Our new insecurity

Our new insecurity October 10, 2014

Terrorism, the shaky economy, and now ebola–these things make us feel insecure.  Chris Cillizza says that other items in the news–the Secret Service failures, the controversy over the Ferguson police, the rise of ISIL in Iraq despite our military’s prowess–adds a further level of insecurity, that those who are supposed to protect us can’t.  See what he says after the jump.  What do you think of his analysis?

From Chris Cillizza, The Secret Service story isn’t just about President Obama. It’s about us too. – The Washington Post:

If people with, at best, uncertain intentions can get that close to the president of the United States, what does that mean for my safety and the safety of my family?

It’s a conversation — or at least a strain of thinking — that has been active in the American consciousness since the terrorist attacks of Sept. 11, 2001. That’s when the idea of all the horrible things we saw happening in far off places weren’t so far off after all hit home. It fostered a sense of vulnerability that we had previously not known for decades — if ever. It was accompanied by an extended economic slide that saw Wall Street greed on full display and a political system unwilling or unable to respond effectively. Hurricane Katrina — and its aftermath — reaffirmed that sense that the pillars of society we had always leaned on in tough times might not be there to lean on anymore.
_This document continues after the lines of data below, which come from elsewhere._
Computed values

compound  symmetry  case  theory  result
chromium(VI) fluoride  R-3  (11-20) biaxial strain, ε = +0.75%  r²SCAN+rVV10  energy relative to the unstrained cell -0.236 meV/atom; mean in-plane stress, positive in tension 0.353 GPa
HfZrPt2Pd4  P4/mmm  under biaxial strain of +1.6% in the (110) plane, other dimensions fixed  DFT (r2SCAN)  energy relative to the unstrained cell 11.27 meV/atom; mean in-plane stress, positive in tension 6.770 GPa
Ag2SiSeTe2  Cmc21  under biaxial strain of +1.6% in the (100) plane, other dimensions fixed  PET-OMat-S+D3(BJ) (machine-learned potential)  energy relative to the unstrained cell 4.167 meV/atom; mean in-plane stress, positive in tension 1.489 GPa
Ti3C2Si  P63/mmc  +3% biaxial strain in the (10-10) plane, other dimensions held  PET-MAD-S 1.6 (machine-learned potential)  energy relative to the unstrained cell 27.74 meV/atom; mean in-plane stress, positive in tension 11.61 GPa
GaAl2P3  Cc  +2% strain along [100], no Poisson relaxation  SevenNet-0 (machine-learned potential)  energy relative to the unstrained cell 3.284 meV/atom; uniaxial stress, positive in tension 2.537 GPa
LaScAl2O6  P-3m1  [11-20] axis strained uniaxially by +0.5%  PET-OMat-S (machine-learned potential)  energy relative to the unstrained cell 0.110 meV/atom; uniaxial stress, positive in tension 0.589 GPa
Hf3CdC2  P63/mmc  (11-20) biaxial strain, ε = +1.6%  PET-OMAD-S (machine-learned potential)  energy relative to the unstrained cell 6.484 meV/atom; mean in-plane stress, positive in tension 4.041 GPa
Ba2HfSTe2Se  Immm  (010) biaxial strain, ε = +0.8%  DFT (r2SCAN)  energy relative to the unstrained cell 1.179 meV/atom; mean in-plane stress, positive in tension 0.778 GPa
Zr2Pd2InP  I-42d  (100) biaxial strain, ε = +1.5%  PET-MAD-S 1.6 (machine-learned potential)  energy relative to the unstrained cell 3.862 meV/atom; mean in-plane stress, positive in tension 2.105 GPa
double perovskite LiLa2NbO6  -  (001) biaxial strain, ε = -1.2%  SevenNet-0 (machine-learned potential)  energy relative to the unstrained cell 1.803 meV/atom; mean in-plane stress, positive in tension -1.825 GPa
BaIrO2  Cmcm  +1% biaxial strain in the (010) plane  PET-OMAD-S (machine-learned potential)  energy relative to the unstrained cell 1.611 meV/atom; mean in-plane stress, positive in tension 1.432 GPa
BaSrAgBi  F-43m  +1% biaxial strain in the (111) plane  PET-OMAD-S (machine-learned potential)  energy relative to the unstrained cell 1.141 meV/atom; mean in-plane stress, positive in tension 0.550 GPa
formula & symmetry & system & method & remark & result & expt. \\
\hline
cobalt & - & (10-10) film, ~11 Å thick, outermost Co replaced by Fe & DFT-PBE & - & D(E) averaged from about 0.2 eV below to about 0.2 eV above EF 1.007 states/eV per atom; spin polarisation near the Fermi level -70.33 %; largest on-site spin moment 2.790 μB & - \\
(001) bcc tantalum surface & - & 11.5 Å slab & DFT-PBEsol & - & γ_surf 2.79 J/m^2 & Ta (bcc, Im-3m): mean surface energy 2.9 J/m² (value for 0 K) \\
Ni2MnFe & P4/mmm & - & PET-OMat-S (machine-learned potential) & - & Hill-averaged shear modulus GH 51.25 GPa; Young's modulus E in the Hill approximation 127.9 GPa; stiffness matrix element C11 179.8 GPa; stiffness matrix element C12 -12.98 GPa; stiffness matrix element C13 122.6 GPa; stiffness matrix element C33 213.0 GPa & - \\
Cu6ZnGe & P-6m2 & neutral Cu vacancy (site 1 of 2), 24-atom cell & DFT-PBEsol & - & D(E) averaged from about 0.4 eV below to about 0.4 eV above EF 0.310 states/eV per atom & - \\
TiGeSi₂O₈ & Immm & O-site P (next to 2 Si and 1 Ti), 1 of 24 replaced & DFT-HSE06 & - & theoretical largest eigenvalue gap in the neighborhood of the Fermi level 1.063 eV; theoretical E_gap (HOMO-LUMO) 1.063 eV; total magnetization of the cell 1.003 μB; largest on-site spin moment 0.394 μB & - \\
In₄Ga₂P₃Sb₂As & Cm & - & DFT-PBEsol & - & average bond length from Sb to its 4 closest atoms 2.753 Å; average bond length from As to its 4 closest atoms 2.572 Å & - \\
(100) OsSnS surface & Pmn2₁ & 7.6 Å slab & DFT-PBEsol & - & average distance from each atom to its closest neighbor 2.377 Å; separation of the film's two opposite outermost atomic planes 6.234 Å; smallest interatomic separation 2.224 Å & - \\
W2MoS4Se2 & Cm & sheet, 1 layer & DFT-PBE & doubtful: it includes the strain energy of another functional's geometry & formation energy from the elements -0.78 eV atom⁻¹ & - \\
shandite (Ni₃Pb₂S₂) & - & - & RPBE & - & V/N 19.4 Å³ per atom & volume 17.51 Å³/atom (diffraction) \\
Mg₆SeSTe₄ & Cm & - & PET-OMat-S (machine-learned potential) & - & aggregate shear-wave velocity VS 2.731 km s⁻¹; Debye temperature from elastic constants 311.5 K & - \\
CdHg₂Zn₂Te₅ & Imm2 & - & Stillinger-Weber (force field) & - & aggregate shear-wave velocity VS 1.639 km s⁻¹; Debye temperature from elastic constants 173.3 K & - \\
MoSSe & Cm & sheet, 2 layers & r²SCAN+rVV10 & - & cleavage energy 0.36 J/m^2 & - \\
Sn3S2Se4 & Cm & sheet, 1 layer & PBE+D3(BJ) & doubtful & electron effective mass 0.34 m_0 & - \\
TaGeSi & Cm & - & LAK & - & theoretical band gap 0.00 eV & TaGeSi (phase not stated): band gap 0 eV (metallic, no gap) \\
ordered Sn₀.₃₇₅Si₀.₁₂₅Ge₀.₅ & P3m1 & - & RPBE & doubtful & D(E) averaged from about 0.4 eV below to about 0.4 eV above EF 0.156 states/eV per atom & - \\
(010) β-gold monoselenide surface & C2/m & 3.7 Å slab & DFT-r2SCAN & - & vacuum work function 4.31 eV & - \\
(112̄0) ordered InP₀.₅As₀.₅ surface & R3m & 4.3 Å slab & PBE+D3(BJ) & - & E_vac − E_VBM 5.28 eV & - \\
Fe₂Co₃Al & P4/mmm & - & PET-OMat-S (machine-learned potential) & - & stiffness matrix element C44 130.8 GPa & - \\
rock salt niobium carbide & - & - & DFT (LDA) & - & D(E) averaged from about 0.4 eV below to about 0.4 eV above EF 0.371 states/eV per atom & - \\
B20 cobalt monosilicide & - & neutral Si vacancy, Co-rich case, periodic cell with 32 atoms & PET-OMat-S (machine-learned potential) & - & ΔEf 0.84 eV & - \\
(010) ZrSi₃O₈ surface & Cmmm & 9.5 Å slab & DFT-PBEsol & - & E_vac − E_VBM 6.68 eV & - \\
S-phase MgCuAl₂ & - & Al-site Cd, 1 of 16 replaced & DFT-PBEsol & - & lattice constant a 3.967 Å; b 9.255 Å; lattice constant c 7.124 Å; average bond length at the dopant site (12 nearest neighbors) 2.888 Å; ΔV/V (per-atom volumes) 0.946 % & - \\
(010) tantalum pentoxide surface & Pmmn & 19.5 Å slab & rev-vdW-DF2 & - & E_vac − E_VBM 5.80 eV & - \\
4H-Cu & P63/mmc & (0001) surface, 18.7 Å film & PBEsol+D3(BJ) & - & theoretical band gap 0.00 eV & bulk Cu (Fm-3m): band gap 0 eV (a metal, no gap) \\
Calculated properties

According to r2SCAN meta-GGA, a Si dangling bond (backed by three Si) near the interface of HfO2/SiO2 on Si(001) (model 2) (0.6 Å into the Si from interface 1, the upper (001) face of Si against SiO2, total charge 0, reaction: Si• + H2 → Si-H + H) (remark: one path at one site in one model; the same calculation in HSE06 missed its lab check) has a barrier for the forward reaction of 1.17 eV. According to HISS, regular O site near the interface between amorphous In2O3 and amorphous HfO2 on top of it (0.6 Å into the amorphous In2O3 from interface 1, total charge +1, reaction: O-H → H on another O, sought towards the channel's middle) (remark: one path at one site in one model; not checked against measurements) has a barrier for the forward reaction of 0.48 eV, an Ea,rev of 0.64 eV and a reaction energy, ΔE of -0.16 eV. According to LC-ωPBE, a Si dangling bond with mixed back-bonding (two C, one N) near nitrided-SiO2-covered 4H-SiC(11-20) (0.6 Å into the 4H-SiC from interface 2, total charge 0, reaction: Si• + H2 → Si-H + H) (remark: one path at one site in one model; a doubtful saddle; no saddle lies above both ends; the same calculation in HSE06 missed its lab check) has a barrier for the forward reaction of 0.40 eV. At the HSE06 hybrid DFT level, a Ga dangling bond back-bonded to three N atoms near the Al2O3/Al0.25Ga0.75N(0001) interface (0.9 Å into the Al0.25Ga0.75N from interface 1, the Ga face, (0001), of Al0.25Ga0.75N against Al2O3, total charge +1, reaction: Ga-H + H on an anion → bare Ga + H2) (remark: one path at one site in one model; not checked against measurements) shows a barrier for the forward reaction of 0.13 eV, an Ea,rev of 0.22 eV and a reaction energy, ΔE of -0.10 eV.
Calculated properties

crystal, system, theory, remark, result
Cl segregant at the Σ3 (112)[1-10] STGB in bcc Mo, "preferred segregation site, areal solute density 1/0.73 nm⁻²", r2SCAN meta-GGA, -, nearest Mo neighbor distance of the Cl solute 2.42 Å; Bader partial charge of the Cl impurity atom -0.80 e; Voronoi polyhedral volume of the Cl solute atom 16.1 Å^3
Sr/Ta co-doped tetragonal ZrO₂ (P42/nmc) with 3.12% Sr and 6.25% Ta on the cation sites, "zero pressure, one Zr₂₉Ta₂SrO₆₄ SQS", r2SCAN+rVV10, not checked against measurements, average high-frequency dielectric constant ε_∞ 5.09
bare Cu(111), "reaction [C4H8S]H* + RuO4 → [C4H8S]ORuO2(OH)* at a full inhibitor layer of butanethiol (bound by BuSH → C4H9S* + ½ H2; 6.1 per nm²), 1.48 nm² cell", rev-vdW-DF2//r2SCAN+rVV10, "not checked against measurements; an unconfirmed saddle; the adsorbed precursor is ionized, so this holds only at about one per cell", barrier height measured from the adsorbed state 1.28 eV
bare m-ZrO₂(001) with adsorbed H₂S, associative (non-dissociative) adsorption at 0.93 nm⁻², r2SCAN+rVV10, "the surface is metastable, as it has a lower form; at best metastable, as a reacted form is lower in r2SCAN+rVV10", "q_ads (Bader, net) 0.05 e; VL shift upon adsorption -0.29 eV"
bare RuAl(110), "N atom (in C2H6N; bonded to 2 C, and to Al and Ru of the surface) of reacted Sn(NMe2)4 (split into C6H18N3Sn (on Al and Ru) and C2H6N (on Al and Ru)), coverage 1.00 per nm²", r2SCAN on r2SCAN+rVV10 geometries, other products may be lower, "ground-state QTAIM charge of N -1.35 e; N Bader charge (core-hole state, incl. hole charge) -1.26 e; core-hole-induced increase in the adsorbate's Bader electron count (overestimates CT) 0.58"
amorphous InGaZnO₄, "O atom (bonded to 2 In and 2 Zn; 3.89 Å from the defect) at interstitial H (charge +1; as a hydroxyl; nearest metals Zn at 2.2 Å, In at 2.5 Å, In at 2.6 Å, Ga at 2.6 Å and In at 2.7 Å)", LAK on r2SCAN geometries, such values missed their lab check; a learned potential made the glass, C_Q(¹⁷O) -1.58 MHz
"AlMe2Cl adsorbed on TiN(111), with a full layer of O in the places of the next N, and H on one O in three", "coverage 1.08 per nm², intact", r2SCAN+rVV10, an idealized termination, "E_def(surface) 0.38 eV; distortion energy of the adsorbate, E_dist,ads 0.86 eV; ΔE_int of the deformed adsorbate and slab -3.21 eV; nonlocal dispersion component of E_ads -0.42 eV"
"Si(100)-2×1:H, with a single H on every dimer atom", "reaction Si-H* + Mo(MeCp)(CO)2(NO) → Si-Mo(CO)2(NO)* + MeCpH (Mo(MeCp)(CO)2(NO) = dicarbonyl(methylcyclopentadienyl)(nitrosyl)molybdenum), simulation cell cross-section 1.18 nm²", rev-vdW-DF2//r2SCAN+rVV10, not checked against measurements, adsorbed-product state energy with respect to the isolated reactants 0.87 eV; E(separated products) − E(separated reactants) 1.61 eV; energy cost of desorbing the volatile by-product 0.74 eV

Computed values

Compound & Space group & Functional & Remark & Energy of formation [eV per atom] \\
\hline
LiCNS & R3m & RPA@r²SCAN & - & -0.5 \\
WMoRhAg & Pmmm & DFT-LDA & - & 0.3 \\
Ti$_2$RhAl$_5$ & Cmmm & rev-vdW-DF2 & - & -0.6 \\
Sc$_2$HfN$_3$ & P$\bar{3}$m1 & HSE & doubtful: it includes the strain energy of another functional's geometry & -2.0 \\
First-principles data

| formula | symmetry | case | method | electronic DOS in a window of about ±0.2 eV centered on the Fermi energy [states/eV per atom] |
|---|---|---|---|---|
| ZrNb3Al2C2 (11-20) surface | P3m1, no. 156 | 4.7 Å slab | optB88-vdW | 0.709 |
| Zr2Ge | - | (100) film, ca. 10 Å thick, outermost zirconium exchanged for hafnium | LDA | 1.108 |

DFT results

compound, symmetry, theory, result
PrGaO3, Pnma, r2SCAN, Pr RMS displacement per axis at 298 K 0.068 Å; Ga RMS displacement per axis at 298 K 0.059 Å; O RMS displacement per axis at 298 K 0.077 Å
double perovskite Ba₂MnMoO₆, -, r²SCAN+U, Ba RMS displacement per axis at 298 K 0.082 Å; Mn RMS displacement per axis at 298 K 0.074 Å; Mo RMS displacement per axis at 298 K 0.058 Å; O RMS displacement per axis at 298 K 0.095 Å
SrAl₂Ge₂O₈, P3̄, r2SCAN, Sr RMS displacement per axis at 298 K 0.095 Å; Al RMS displacement per axis at 298 K 0.078 Å; Ge RMS displacement per axis at 298 K 0.076 Å; O RMS displacement per axis at 298 K 0.104 Å
cubic YOF, F4̄3m, r2SCAN, Y RMS displacement per axis at 298 K 0.063 Å; O RMS displacement per axis at 298 K 0.075 Å; F RMS displacement per axis at 298 K 0.078 Å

formula; space group; case; method; remark; ΔHf [eV atom⁻¹]
orthorhombic MnPd11; Immm, No. 71; FM state; LDA; doubtful: it includes the strain energy of another functional's geometry; -0.02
First-principles data

Formula; Symmetry; System; Functional; Result
ordered Sn0.125Ge0.75Si0.125; Amm2; neutral vacant Ge site (site 3 of 4), calculated in a cell of 32 atoms; GFN1-xTB (tight binding); calculated HOMO-LUMO gap 0.000 eV
AlInSc2N4; P4/mmm; (110) slab, 8.9 Å thick film; DFT (PBEsol); valence band maximum below the vacuum level 3.92 eV
NiCaCN; P4/nmm; N-site B, substitution level 1/8; DFT (PBEsol); DOS within ~0.4 eV of EF 0.341 states/eV per atom
CoI3; R-3; freestanding sheet, 2 monolayers; r2SCAN+rVV10; energy of cleavage 0.26 J/m^2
Computed values

Q: What does B3LYP give for rhombohedral BiLaO3 (space group R3c)?
A: The ΔH_f is -2.4 eV/atom.

Task: estimate the r²SCAN result for triclinic WBi14O24 (space group P1).
Answer: ΔH_f -1.4 eV/atom

Task: estimate the r²SCAN+rVV10 result for monoclinic Ba2SiSe2S2 (space group P21/m).
Answer: ΔH_f -1.8 eV/atom

Task: estimate the r²SCAN+rVV10 result for wurtzite-stannite CZTS.
Answer: ΔH_f -0.6 eV/atom
When Cu2ZnSnS4 (I-4) is measured, the formation enthalpy is -468 kJ/mol (at 298 K, by reaction calorimetry from simple sulphides).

DFT results

At the AM05 level, orthorhombic lithium hydrogen sulfide (LiHS) (Pmc2_1) shows an energy relative to the Pcca phase of -0.040 meV per atom.
At the PBE level, monoclinic ScGa3Al4N8 (Pm) (remark: doubtful: it includes the strain energy of another functional's geometry) shows an E_form of -1.2 eV/atom.
At the PET-OMAD-S (machine-learned potential) level, gallium(III) nitride (GaN) (uniaxially strained by +2% along [0001]) shows a V/N of 12 Å^3/atom. As measured, unstrained GaN (P63mc) has a volume of 11.52 Å³/atom (diffraction).
At the rSCAN level, 2H-SiC (P63mc) (started as wurtzite) (remark: doubtful: it includes the strain energy of another functional's geometry) shows an E_form of -0.4 eV/atom. In the lab, SiC (phase not stated) shows a formation enthalpy of -65.3 kJ/mol (298 K, marked uncertain).
According to SevenNet-l3i5 (machine-learned potential), orthorhombic Pb2LaNbO6 (Pmm2) has an E_form of -2.2 eV/atom.
According to PET-MAD-S 1.6 (machine-learned potential), trigonal MoReS4 (P-3m1) (remark: doubtful: it includes the strain energy of another functional's geometry) has an E_form of -0.7 eV/atom.
According to PBEsol, trigonal MgZnPI (P3m1) (P = 2 GPa) has a lowest ω_opt(Γ) (< 0 if imaginary) of 57.11 1/cm.
According to rev-vdW-DF2, trigonal Sn2Si4C3Ge3 (P3m1) has a V/N of 17 Å^3/atom.
At the LDA level, beta-tin(II) sulfide (Cmcm) (uniaxially strained by +1.6% along [001]) (remark: doubtful) shows a computed band gap of 0.4 eV. In the lab, unstrained SnS (Pnma) shows a band gap of 1.09 eV (300 K, indirect).
At the PBE level, monoclinic HfNb2N3 (P2/m) (P = 10 GPa) shows a V/N of 11 Å^3/atom.
At the PET-OMAD-S (machine-learned potential) level, alpha-sodium disulfide (P = 2 GPa) (remark: without LO-TO splitting) shows a highest Γ-point phonon frequency of 473 1/cm. Measurements on NaS (P63/mmc) at ambient pressure find a highest zone-centre phonon of 450 cm⁻¹ (powder, Raman).
According to PBE, Ti3VO8 (P-4m2) (-1.5% uniaxial strain along [001]) has a lattice parameter a of 3.803 Å, a unit cell dimension c of 9.486 Å, a density of 3.903 g cm⁻³, a mean distance to the closest neighbouring atom of 1.940 Å, a minimum distance from O to its nearest neighbors of 1.929 Å and a distance from O to its farthest first-shell neighbor of 2.014 Å.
Simulation summary

Ga3AlAs2Sb2 (Pmm2) was studied in DFT (PBEsol), where its lowest ω_opt(Γ) (< 0 if imaginary) equals 49.35 1/cm.
BaCa2Br6 (P-31m) was studied in DFT-LDA, where its cell volume per atom equals 34 Å3/atom.
MgCr2SnO6 (R3) was studied in hybrid DFT (HSE06), where its CBM effective mass equals 1.48 m₀.
PtNi3 (R-3m) (strained +3% in shear between [1-100] and [0001]) was studied in DFT (r2SCAN), where its magnetization M equals 0.7 μB per atom. In experiments on unstrained Ni0.75Pt0.25 (alloy), the saturation moment per atom is 0.44 μB.
Within DFT (r2SCAN), AgMg2GaS4 (I-42m) is found to have a harmonic average of the effective mass of holes over crystal directions of 1.988 m₀ and a maximum phonon frequency at Γ (simulation cell) of 355.7 1/cm.
YMoO3 (Pnma) (+1.2% axial strain in the [001] direction) was studied in DFT (PBEsol) (remark: not the ground state), where its magnetization M equals 0.1 μB per atom.
Ti2N2O (I4/mmm) was studied in DFT (PBEsol) (remark: doubtful: two programs disagree under PBEsol), where its direction-averaged lattice contribution to the thermal conductivity at 300 K equals 22.64 W m-1 K-1, its lattice thermal conductivity perpendicular to the c axis at 300 K equals 23.17 W m-1 K-1 and its average κL at 300 K (isotopically pure) equals 22.80 W m-1 K-1.
Ba2SrPbPt2O6 (Cm) (ε_biax = +0.8% in the (010) plane) was studied in DFT (PBEsol), where its strain energy Es equals 1.247 meV/atom and its half-trace of the in-plane stress tensor (compression negative) equals 1.510 GPa.
Mg2AgInSe4 (I-42m) (+1.5% biaxial strain in the (100) plane, other dimensions held) was studied in EV93, where its average high-frequency dielectric constant equals 5.484 and its polarization-averaged long-wavelength refractive index equals 2.342.
ScAl5N6 (P-4m2) (ε_biax = +1.6% in the (110) plane) was studied in DFT (PBEsol) (remark: without LO-TO splitting), where its highest optical phonon frequency at Γ equals 822 1/cm.
ordered Mg0.2Cd0.8Te (I-4m2) was studied in hybrid DFT (HSE06), where its calculated minimum direct band gap equals 1.796 eV.
Within HSE06+D3(BJ), HfSn2S5Se (Cm) (ε = -4.5% along [001], all other strain components zero) is found to have a calculated minimum direct band gap of 1.770 eV.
DFT results

cubic VRu8Si7 (space group Pm-3m, No. 221)
functional: r2SCAN
volume: 12 Å³ per atom

orthorhombic LuFeGe2(010) slab (space group Cmcm, No. 63), spin-restricted
functional: PBEsol
E_surf: 1.0 J/m2

orthorhombic CaMnO2 (space group Amm2, No. 38)
functional: r2SCAN
largest site-resolved magnetic moment: 4.19 μ_B
magnetic polarization J: 0.00 T
min(E_non-FM) − EFM: -58.2 meV per magnetic atom

Ni4Pd (space group I4/m), u: 6.6, j: 0.88, double counting: fixed, bands: pbesol, kelvin: 600
functional: PBEsol+DMFT at 600 K with U = 6.6 eV, J = 0.88 eV and a fixed double counting
share of the density of states projected onto magnetic ions at the poorer gap edge in dynamical mean-field theory (0 if there is no gap or a wide band sets it): 0.00 %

CaMgSnAs2 (Cmc21, no. 36) / HSE / calculated smallest direct gap 1.36 eV / calculated fundamental gap including spin–orbit effects 1.24 eV / calculated direct band gap with SOC 1.34 eV
Ag2CdZn3Ga2S8 (P1, no. 1) / HSE / calculated smallest direct gap 2.67 eV / calculated fundamental gap including spin–orbit effects 2.66 eV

The debate over performance enhancing drugs made sports — typically an escape — part of the problem. The ongoing debate over concussions — not to mention domestic violence — in the NFL added to our sense that the people in charge might a) be telling us less than we deserved to know and, more frighteningly, b) not really know what was going on.

Two moments this summer and fall — prior to the Secret Service issues — have added to the growing sense of unease and anxiety about who — if anyone — is (or can) look out for us. The first was the shooting of an unarmed black teenager named Michael Brown in Ferguson, Missouri and the protests that followed. For many — particularly in the black community — the Brown shooting epitomized the idea that even those who are paid to protect us don’t always do it, and sometimes do the opposite. (The investigation into Brown’s death is ongoing.) Then came the rise of the Islamic State — and the gruesome beheadings of journalists — that put a new terrorist organization into the American consciousness 13 years after we first heard of a group called al Quaeda.